Use the forum reply about a new relationship to answer these questions.
(a) According to the opening sentence, the issue is seen as a match issue and not as what?
(b) How does mydomsslave describe herself in her "Vanilla" life?
(c) What does the reply call the only correct way to find out?

▶ _Document extract_
* * *
Interesting how you see this as a match issue and not something you are doing wrong.  Have you tried asking him how you are getting yourself into trouble? how you can do things differently? Have you asked how your 'free time' should be used?

There are so many different answers to these question, depending on who you ask, seems as you want a relationship with this man, he is the one you need to be asking.

quote:

ORIGINAL: mydomsslave
Being a very headstrong woman in my "Vanilla" life, I sometimes need to know certain things.

No you don't... you want to know.

To submit you follow orders, to do that needs nothing more than the skill to be able to do x, y or z. 

quote:

ORIGINAL: mydomsslave
My relationship with my Master is still new, so I am not sure how to handle this.

The only correct way to find out is to ask him.  We are not in your relationship so we don't know.

quote:

ORIGINAL: mydomsslave
I do not try to be disobedient, however, within a new realtionship, certain things need to be communicated and honesty needs to be present always. Especially in this type of relationship.

Again, you want to know, not need to know.  Perhaps this is your criteria, but is it the same for your Master?  You might be surprised how this differs from person to person.
* * *
▶ _Given information_
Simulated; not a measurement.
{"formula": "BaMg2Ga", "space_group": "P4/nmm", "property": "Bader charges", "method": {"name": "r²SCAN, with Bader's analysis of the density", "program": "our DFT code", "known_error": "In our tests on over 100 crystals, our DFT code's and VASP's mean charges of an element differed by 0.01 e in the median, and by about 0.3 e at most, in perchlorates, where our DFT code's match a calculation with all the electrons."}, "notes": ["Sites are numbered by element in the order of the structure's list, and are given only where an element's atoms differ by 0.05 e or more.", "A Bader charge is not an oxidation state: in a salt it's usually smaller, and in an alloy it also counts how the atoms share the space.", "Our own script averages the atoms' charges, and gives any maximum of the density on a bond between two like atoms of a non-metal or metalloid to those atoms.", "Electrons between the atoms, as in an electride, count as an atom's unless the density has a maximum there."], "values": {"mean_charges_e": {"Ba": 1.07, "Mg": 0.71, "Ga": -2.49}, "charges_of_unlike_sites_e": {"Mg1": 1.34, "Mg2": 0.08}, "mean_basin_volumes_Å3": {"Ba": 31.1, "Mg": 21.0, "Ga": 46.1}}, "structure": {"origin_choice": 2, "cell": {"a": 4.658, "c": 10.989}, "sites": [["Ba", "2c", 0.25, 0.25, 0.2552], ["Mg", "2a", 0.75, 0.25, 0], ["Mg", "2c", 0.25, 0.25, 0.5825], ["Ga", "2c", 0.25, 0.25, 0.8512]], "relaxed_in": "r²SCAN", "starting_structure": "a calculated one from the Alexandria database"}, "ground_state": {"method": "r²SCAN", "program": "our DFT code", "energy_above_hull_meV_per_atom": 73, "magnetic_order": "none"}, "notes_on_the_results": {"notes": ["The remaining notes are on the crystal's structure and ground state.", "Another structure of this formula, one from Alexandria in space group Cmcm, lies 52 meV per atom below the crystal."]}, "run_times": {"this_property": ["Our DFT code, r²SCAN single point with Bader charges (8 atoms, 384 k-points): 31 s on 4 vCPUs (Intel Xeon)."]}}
* * *
▶ _Answer section_
(a) It is not seen as something the person is doing wrong.
(b) She describes herself as a very headstrong woman.
(c) The only correct way to find out is to ask him.